DETAILED DESCRIPTION OF THE EMBODIMENTS

[0034] Now, the example embodiments will be described more comprehensively with reference to the accompanying drawings. However, the example embodiments can be implemented in various forms and should not be construed as being limited to the examples set forth herein. Instead, these embodiments are provided so that the present application will be more comprehensive and complete, and the concept of the example embodiments will be fully conveyed to those skilled in the art.

[0035] Moreover, the described features, structures, or characteristics can be combined in any suitable manner in one or more embodiments. In the following description, many specific details are provided to give a full understanding of the embodiments of the present application. However, those skilled in the art will realize that the technical solutions of the present application can be practiced without one or more of the specific details, or other methods, components, devices, steps, etc. can be adopted. In other cases, well-known methods, devices, implementations, or operations are not shown or described in detail to avoid obscuring various aspects of the present application.

[0036] Hereinafter, the present application will be further described in detail with reference to the accompanying drawings and specific embodiments. It should be noted here that the technical features involved in the various embodiments of the present application described below can be combined with each other as long as they do not conflict with each other. The embodiments described below with reference to the accompanying drawings are exemplary and are intended to explain the present application, and should not be construed as a limitation to the present application.

[0037] In the embodiments of the present application, the light-emitting unit 3 may also include both a protective layer 308 and a reflective layer 306. At this time, the protective layer 308 covers the outer surface of the light-emitting layer 301, and the protective layer 308 can be in direct contact with the outer surface of the light-emitting layer 301 to protect the integrity and light-emitting performance of the light-emitting layer 301. The reflective layer 306 can cover the surface of the protective layer 308 away from the light-emitting layer 301 and the peripheral side surface of the protective layer 308. Thus, the light emitted to the non-light-emitting side of the light-emitting layer 301 can be reflected to the light-emitting side of the light-emitting layer 301 through the reflective layer 306, so as to improve the light-emitting rate and enhance the light-emitting brightness of the light-emitting structure 1.

[0038] As shown in FIG. 2, the present application provides a light-emitting structure 1, which includes a substrate 2 and a plurality of light-emitting units 3. The plurality of light-emitting units 3 are provided in an array and at intervals on the substrate 2.

[0039] The light-emitting unit 3 includes a light-emitting layer 301, a first-type doped layer 302, a second-type doped layer 303, a first-type electrode 304, and a second-type electrode 305.

[0040] The light-emitting layers 301 in each light-emitting unit 3 are provided in an array and at intervals on the substrate 2, and each second-type doped layer 303 and each first-type doped layer 302 are also provided at intervals.

[0041] In each light-emitting unit 3, the first-type doped layer 302 and the second-type doped layer 303 are in contact with the opposite sides of the light-emitting layer 301.

[0042] Specifically, in the embodiments of the present application, the second-type doped layer 303 and the first-type doped layer 302 are respectively located on the opposite sides of the light-emitting layer 301 and are respectively in contact with part of the peripheral side surfaces on the opposite sides of the light-emitting layer 301, and the surface of the second-type doped layer 303 away from the substrate 2 is flush with the surface of the first-type doped layer 302 away from the substrate 2.

[0043] The first-type electrode 304 is located on the side of the first-type doped layer 302 away from the substrate 2, and the first-type electrode 304 is in contact with the surface of the first-type doped layer 302 away from the substrate.
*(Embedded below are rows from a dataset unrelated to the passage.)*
Q: What does DFT (r2SCAN) give for Au4Zn3 (Im-3m)?
A: The 5d-projected local density of states at the Fermi level per eV per gold atom is 0.061 and the 3d-projected local density of states at the Fermi level per eV per zinc atom is 0.007.

Q: What does DFT (r2SCAN) give for FeIr (Pnma)?
A: The 3d-projected local density of states at the Fermi level per eV per iron atom is 0.64 and the 5d-projected local density of states at the Fermi level per eV per iridium atom is 0.70.

Task: estimate the DFT (r2SCAN) result for LaAgZnGa2 (I-4m2).
Answer: 5d-projected local density of states at the Fermi level per eV per lanthanum atom 0.68, 4f-projected local density of states at the Fermi level per eV per lanthanum atom 0.080, 4d-projected local density of states at the Fermi level per eV per silver atom 0.059, 3d-projected local density of states at the Fermi level per eV per zinc atom 0.011, 4s-projected local density of states at the Fermi level per eV per gallium atom 0.037 and 4p-projected local density of states at the Fermi level per eV per gallium atom 0.34

Task: estimate the r²SCAN+rVV10 result for SnSb11 (P3m1).
Answer: 5s-projected local density of states at the Fermi level per eV per tin atom 0.071, 5p-projected local density of states at the Fermi level per eV per tin atom 0.25, 5s-projected local density of states at the Fermi level per eV per antimony atom 0.036 and 5p-projected local density of states at the Fermi level per eV per antimony atom 0.20

Task: estimate the r²SCAN+rVV10 result for Sr2AgBi2 (C2/m).
Answer: 4d-projected local density of states at the Fermi level per eV per strontium atom 0.087, 4d-projected local density of states at the Fermi level per eV per silver atom 0.019, 6s-projected local density of states at the Fermi level per eV per bismuth atom 0.010 and 6p-projected local density of states at the Fermi level per eV per bismuth atom 0.20

Task: estimate the DFT (r2SCAN) result for Sc3ZrAl8 (P3m1).
Answer: 3d-projected local density of states at the Fermi level per eV per scandium atom 0.95, 4d-projected local density of states at the Fermi level per eV per zirconium atom 1.17 and 3p-projected local density of states at the Fermi level per eV per aluminum atom 0.17

Q: What does DFT (r2SCAN) give for MnPd5P (P4/mmm)?
A: The 3d-projected local density of states at the Fermi level per eV per manganese atom is 0.13, the 4d-projected local density of states at the Fermi level per eV per palladium atom is 0.15 and the 3p-projected local density of states at the Fermi level per eV per phosphorus atom is 0.30.

Q: What does DFT (r2SCAN) give for AgGa7 (Fm-3m)?
A: The 4d-projected local density of states at the Fermi level per eV per silver atom is 0.057, the 4s-projected local density of states at the Fermi level per eV per gallium atom is 0.099 and the 4p-projected local density of states at the Fermi level per eV per gallium atom is 0.20.

Q: What does DFT (r2SCAN) give for Nb4C3N (P2/c)?
A: The 4d-projected local density of states at the Fermi level per eV per niobium atom is 0.42, the 2p-projected local density of states at the Fermi level per eV per carbon atom is 0.11 and the 2p-projected local density of states at the Fermi level per eV per nitrogen atom is 0.14.

Task: estimate the DFT (r2SCAN) result for La3Pt8Au (R3m).
Answer: 5d-projected local density of states at the Fermi level per eV per lanthanum atom 0.45, 4f-projected local density of states at the Fermi level per eV per lanthanum atom 0.056, 5d-projected local density of states at the Fermi level per eV per platinum atom 0.42 and 5d-projected local density of states at the Fermi level per eV per gold atom 0.054

Task: estimate the DFT (r2SCAN) result for MgCoSn4 (I4/mcm).
Answer: 3d-projected local density of states at the Fermi level per eV per cobalt atom 0.35, 5s-projected local density of states at the Fermi level per eV per tin atom 0.072 and 5p-projected local density of states at the Fermi level per eV per tin atom 0.24

Q: What does DFT (r2SCAN) give for YGeSe (P4/nmm)?
A: The 4d-projected local density of states at the Fermi level per eV per yttrium atom is 0.33, the 4s-projected local density of states at the Fermi level per eV per germanium atom is 0.033, the 4p-projected local density of states at the Fermi level per eV per germanium atom is 0.43 and the 4p-projected local density of states at the Fermi level per eV per selenium atom is 0.066.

First-principles data

Crystal, Space group, Case, Theory, Remark, Result, measured
TeSe2, R-3m, "sheet, 2 layers", DFT (LDA), -, theoretical minimum vertical band gap 0.708 eV, -
WMoS3Se, P2/m, "sheet, 2 layers", DFT (LDA), -, theoretical minimum vertical band gap 1.548 eV, -
barium chromate (BaCrO4), I41/amd, "(110) face, 5.6 Å thick layer", hybrid DFT (HSE06), -, theoretical minimum vertical band gap 4.382 eV, bulk BaCrO4 (Pnma): band gap 2.63 eV
MgHfPt2Sb2(110) slab, I-42d, 4.5 Å thick layer, DFT (r2SCAN), -, theoretical minimum vertical band gap 0.306 eV, -
Al5AsSb4(100) slab, Imm2, 8.6 Å thick layer, HSE12s+SOC, -, theoretical minimum vertical band gap 1.329 eV, -
SiP, R-3m, "sheet, 2 layers", mTASK, -, theoretical minimum vertical band gap 3.163 eV, bulk SiP (Cmc21): band gap 1.71 eV
B4PAs2Sb, Cm, -, DFT (r2SCAN), -, theoretical minimum vertical band gap 1.287 eV, -
monocalcium aluminate (CaAl2O4), P21/m, -, hybrid DFT (HSE06), -, theoretical minimum vertical band gap 6.901 eV, -
Al3AsSb2, I-4m2, -, TASK, -, theoretical minimum vertical band gap 2.008 eV, -
W2MoS6, Cm, "sheet, 2 layers", rev-vdW-DF2, -, theoretical minimum vertical band gap 1.323 eV, -
ScBiS3(100) slab, P21/m, 6.1 Å thick layer, DFT (r2SCAN), -, theoretical minimum vertical band gap 2.087 eV, -
Si3C2Ge(100) slab, Pmn21, 6.2 Å thick layer, hybrid DFT (HSE06), -, theoretical minimum vertical band gap 0.987 eV, -
BaIn2Te4, P4/nbm, -, hybrid DFT (HSE06), -, theoretical minimum vertical band gap 1.631 eV, -
Cs4KH5, -, "film with its surfaces parallel to the (11-20) planes, roughly 9 angstroms thick, using the ordered phase's crystallographic axes, outermost cesium atoms replaced by rubidium", hybrid DFT (HSE06), -, theoretical minimum vertical band gap 3.133 eV, -
SrIn2I4(110) slab, C2/m, 13.3 Å thick layer, hybrid DFT (HSE06), -, theoretical minimum vertical band gap 3.396 eV, -
Cd2ZnSe3, Cmc21, -, HSE12, -, theoretical minimum vertical band gap 2.060 eV, "Cd2ZnSe3 (alloy, P63mc): band gap 1.99 eV (295 K, photoluminescence)"
Cu2GeSe3, Cmc21, "(100) surface, 11.7 Å film", hybrid DFT (HSE06), -, theoretical minimum vertical band gap 1.373 eV, bulk Cu2GeSe3 (Imm2): band gap 0.78 eV (direct)
PbSnTe2, R3m, -, hybrid DFT (HSE06), -, theoretical minimum vertical band gap 1.372 eV, -
FrCuO, Cmcm, "(100) surface, 9.1 Å film", MS0, -, theoretical minimum vertical band gap 0.905 eV, -
AcFBrI, R3m, "2D form, layer count 1", optB86b-vdW, -, theoretical minimum vertical band gap 3.653 eV, -
ScSeS(010) slab, P-1, 9.6 Å thick layer, DFT (r2SCAN), -, theoretical minimum vertical band gap 1.903 eV, -
wolframite-type GaTaO4, P2/c, -, optB86b-vdW, -, theoretical minimum vertical band gap 3.752 eV, -
CsAlH2, Cmcm, -, hybrid DFT (HSE06), -, theoretical minimum vertical band gap 1.401 eV; hole eff. mass (directional harmonic avg.) 0.339 m0, -
titanium disulfide (TiS2), P63mc, "2D form, 3L", HSE06+D3, -, theoretical minimum vertical band gap 1.051 eV, -
Rb2NaP(10-10) slab, P63/mmc, 13.7 Å thick layer, sX-LDA, doubtful: the gap is so narrow that the bands may be crossed or inverted, theoretical minimum vertical band gap 0.137 eV, -
Ga2PAs, P21/m, -, WC, -, theoretical minimum vertical band gap 0.354 eV, "GaP0.5As0.5 (alloy, F-43m): smallest direct gap 2.04 eV (polycrystal, 1e+17 carriers per cm³, 300 K, electroreflectance)"
BeCN2, -, "(100) film, about 9 Å thick (on the ordered crystal's own axes), with Si for the outermost C", hybrid DFT (HSE06), -, theoretical minimum vertical band gap 1.296 eV, -
CsLaTe2(11-20) slab, R-3m, 7.0 Å thick layer, HSEsol, -, theoretical minimum vertical band gap 1.814 eV, -
In2PAs(100) slab, Pca21, 3.6 Å thick layer, GAM, -, theoretical minimum vertical band gap 2.021 eV, -
Ti2Te3(010) slab, C2/m, 5.6 Å thick layer, HSE12s, doubtful, theoretical minimum vertical band gap 0.225 eV, -
BaLa2SnO6(001) slab, P21/c, 17.4 Å thick layer, HISS, -, theoretical minimum vertical band gap 4.413 eV, -
Ag2SnS2Te, Cmc21, "(100) surface, 18.4 Å film", hybrid DFT (HSE06), -, theoretical minimum vertical band gap 1.630 eV, -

The second-type electrode 305 is located on the side of the second-type doped layer 303 away from the substrate 2, and the second-type electrode 305 is in contact with the surface of the second-type doped layer 303 away from the substrate. The surface of the first-type electrode 304 away from the substrate 2 is flush with the surface of the second-type electrode 305 away from the substrate 2.

[0044] In the present application, the first-type doped layer 302 and the second-type doped layer 303 are formed on the opposite sides of the light-emitting layer 301 respectively and the surface of the first-type doped layer 302 away from the substrate 2 is made to be flush with the surface of the second-type doped layer 303 away from the substrate 2, the first-type electrode 304 and the second-type electrode 305 can be fabricated on the same horizontal plane, to reduce or avoid the height difference between the surface of the first-type electrode 304 away from the substrate 2 and the surface of the second-type electrode 305 away from the substrate 2, thereby reducing the difficulty of bonding each light-emitting unit 3 to the driving substrate 4, to ensure the normal light emission of each light-emitting unit 3 in the light-emitting structure 1.
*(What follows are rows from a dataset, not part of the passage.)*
With r²SCAN+rVV10, we obtain for PCl3 adsorbed on the hydroxylated α-Al2O3 (0001) surface (15.3 bridging OH nm⁻²) (associative (non-dissociative) adsorption at 0.73 nm⁻²) (remark: not checked against measurements; at best metastable, as a reacted form is lower in r2SCAN+rVV10) an Ead (negative values indicate attraction to the surface) of -0.57 eV.
Calculations on S on O's site next to a vacancy of O in alpha-quartz SiO2 in P3221 (net spin 1 μB at charge -1 and 0 μB at charge -2, in a metastable form at charge -2) with DD-r²SCAN (remark: the same atoms are lower as another defect; such values missed their lab check) yield a full width at half maximum of the emission band at 0 K for hole capture at charge -2 of 0.70 eV.
With B2GP-PLYP-D3(BJ)//ωB97X-D3(BJ), we obtain for gaseous Ni(vtms)(CO)2 (name: dicarbonyl(vinyltrimethylsilane)nickel) (remark: not checked against measurements) a vertical electron affinity (VEA) of -0.02 eV, an AEA of 0.30 eV and a vertical detachment energy of the anion of 0.55 eV.
With rev-vdW-DF2, we obtain for gaseous Ga(iPr-guan)3 (from the crystal with space group P-1, 2 formula units per primitive cell, hypothetical packing copied from the In analogue) a molecular dipole moment of 0.02 D and a mean bond length ⟨d(Ga–N)⟩ of 2.111 Å.
With rev-vdW-DF2, we obtain for Si2 adsorbed on Ru(10-15) (remark: an adsorbate's atoms are at most weakly bonded to each other) a nearest surface Ru distance from adsorbate Si of 2.41 Å and an intra-adsorbate Si–Si bond length of 2.87 Å.
Calculations on the vacancy–vacancy complex (V_{Si}–V_{Si}) in diamond cubic Si (total spin moment of 1 μB in the +1 charge state and 0 μB in the 0 charge state) with HSE06 (remark: may be a broken-symmetry spin state; such values missed their lab check) yield a spectral width of the emission at T = 0 K (e⁻ capture, initial q = +1) of 0.12 eV and a full width at half maximum of the emission band at 0 K for hole capture at charge 0 of 0.06 eV.
With ωB97M-V//ωB97X-D3(BJ), we obtain for cleavage of free SnOF2⁺ into SnF2 and O with the charge retained on the O fragment (remark: not checked against measurements) a ΔE of dissociation at 0 K of 4.89 eV.
With r²SCAN+rVV10, we obtain for ZB Al0.75Sc0.25N containing 2.08% calcium and 2.08% zirconium (cation basis) (no applied stress, one SQS realization with cell contents Al34Sc12ZrCaN48) an ECN(Zr) of 4.0, an average bond length lav of Zr of 2.061 Å, an ECN(N) of 3.8 and an average bond length lav of N of 1.942 Å.
Calculations on one Ne atom in a-HfO2 (min.-energy site, 1 cell, d(center–nearest atom) = 2.33 Å in pristine glass, min. contact d(Ne···O) = 2.44 Å) with r²SCAN+rVV10 (remark: not checked against measurements; a learned potential made the glass; bonds of the glass change; a structure isn't fully relaxed) yield an E_sol (vs. free gas, < 0 if bound) of 0.35 eV and a ZPE correction to the solution energy of 0.04 eV.
Calculations on Ir(CH2CHCH2)(CO)3* + O* → Ir(CH2CHCH2)(CO)2* + CO2* on Ir(111) with r²SCAN+rVV10//rev-vdW-DF2 (remark: the same calculation in rev-vdW-DF2 missed its lab check; a bond is so stretched that an adsorbate may be little more than its pieces; a ligand is bound by another atom than usual; a lower path, on which other bonds change too, may exist; only an estimate, as no saddle converged; further bonds break past the saddle) yield an Ea relative to separately adsorbed reactants of 1.19 eV.
Calculations on an unsupported (0001) film with a thickness of 3.02 nm, made of MoP in P-6m2, no. 187 (19 atomic planes, top and bottom surfaces terminated by molybdenum) with PBEsol + non-self-consistent spin-orbit coupling on rescaled r²SCAN geometries yield a Fermi-level DOS per atom of 0.538 states/(eV atom).
Calculations on diffusion of the Co self-interstitial along the coincidence interface of Si-terminated CoSi2(111) with Ru(0001) (commensurate 7:13 supercell, rotated 5.2°, with Ru strained 2%/2%) with r2SCAN (remark: this method missed its lab check; an idealized interface) yield an E_segr vs the same defect in bulk CoSi2 (<0 = bound) of -0.38 eV.
With CCSD(T)//ωB97X-D3(BJ), we obtain for the homogeneous gas reaction in which Pt(CH2CHCH2)2 and SiH2Cl2 swap ligands to yield Pt(CH2CHCH2)Cl and SiH2ClCH2CHCH2 (remark: not checked against measurements) a H(products) − H(reactants) at 298 K of 67.6 kJ/mol.
Calculations on a Ga atom (bonded to 4 O; 3.90 Å from the defect) (the lower in coupling of 2 such) at an O vacancy holding one H (charge -1; as H on metal; the missing O was bonded to 3 Ga; nearest metals Ga at 1.5 Å, Ga at 1.6 Å, Ga at 2.1 Å, Ga at 2.7 Å and Ga at 3.4 Å) in amorphous In-Ga-Zn oxide (In:Ga:Zn = 1:4:1) with LAK on r²SCAN geometries (remark: such values missed their lab check; a learned potential made the glass; metals trap two of the electrons, and in HSE06 such forms are almost never as stable as charge +1) yield a ⁷¹Ga quadrupole coupling C_Q (eQV_zz/h) of 17.0 MHz.
With HSE06, we obtain for the Zn–N complex (Zn_{Ga}–N_{O}) in InGaZnO4 in P2/m, no. 10 (Ga and Zn ordered in rows, charge +3, spin 1/2, on the O site with 1 Ga and 3 In at a mean 2.15 Å, about C1 symmetry, nucleus: Zn with 4 O at 1.88 to 2.07 Å, part of the defect, 2.74 Å from the atom with the most spin) (remark: the isotropic part lacks core polarization) an isotropic hyperfine coupling constant of ⁶⁷Zn of 2.76 MHz and a ⁶⁷Zn anisotropic hyperfine constant b (A∥ = a + 2b) of 0.54 MHz.
Calculations on monolayer puckered GeS (free-standing) containing Cl_S with r²SCAN+rVV10 (remark: the same atoms are lower as another defect; a lower bound, as the guest's own compounds aren't counted; not checked against measurements) yield a neutral defect formation energy (Ge-rich, Cl from Cl2 gas) of 0.23 eV and a neutral defect formation energy (S-rich, Cl from Cl2 gas) of 0.55 eV.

[0045] Meanwhile, since the first-type electrode 304 and the second-type electrode 305 can be fabricated on the same horizontal plane, when manufacturing the first-type electrode 304 and the second-type electrode 305 with the same height, the process difficulty can be greatly reduced, and thus the production efficiency of the light-emitting structure 1 can be improved. In some embodiments of the present application, in the direction away from the substrate 2, the outer peripheral side of the light-emitting layer 301 inclines towards the center of the light-emitting layer 301.

[0046] For example, the included angle between the outer peripheral side of the light-emitting layer 301 and the substrate 2 in the present application can be greater than or equal to 45 and less than 90. For instance, the value of the included angle can be 45, 50, 55, 60, 65, 70, 75, 80, 85, etc., but it is not limited thereto. The value of the included angle can be adjusted according to the actual situation of each light-emitting unit 3.

[0047] It should be noted that when the included angle between the outer peripheral side of the light-emitting layer 301 and the substrate 2 is 90, it is very easy to cause poor contact of the light-emitting layer 301 with the first-type doped layer 302 and the second-type doped layer 303, which may affect the injection of electrons and holes into the light-emitting layer 301 and the light-emitting effect of the light-emitting layer 301. When is less than 45, the surface of the light-emitting layer 301 away from the substrate 2 is too small, which will lead to a relatively small overall volume of the light-emitting layer 301 and thus reduce the overall light-emitting brightness of the light-emitting layer 301.

[0048] In addition, the first-type doped layer 302 and the second-type doped layer 303 in the present application can be formed by means of deposition. When is greater than 90, the overall shape of the light-emitting layer 301 is an inverted trapezoid. When the light-emitting layer 301 is formed and the first-type doped layer 302 and the second-type doped layer 303 are deposited on the opposite sides of the light-emitting layer 301, it is difficult for the first-type doped layer 302 and the second-type doped layer 303 to contact the outer peripheral side of the light-emitting layer 301, which will affect the light-emitting effect of the light-emitting structure 1.

[0049] In the present application, since the included angle between the outer peripheral side of the light-emitting layer 301 and the substrate 2 is less than 90, a good contact of the light-emitting layer 301 with the first-type doped layer 302 and the second-type doped layer 303 is ensured. Meanwhile, since is greater than or equal to 45, the situation where the surface of the light-emitting layer 301 away from the substrate 2 is too small is avoided, thereby ensuring that the light-emitting layer 301 has enough space for the recombination of electrons and holes, and thus ensuring the good light-emitting effect of the light-emitting layer 301.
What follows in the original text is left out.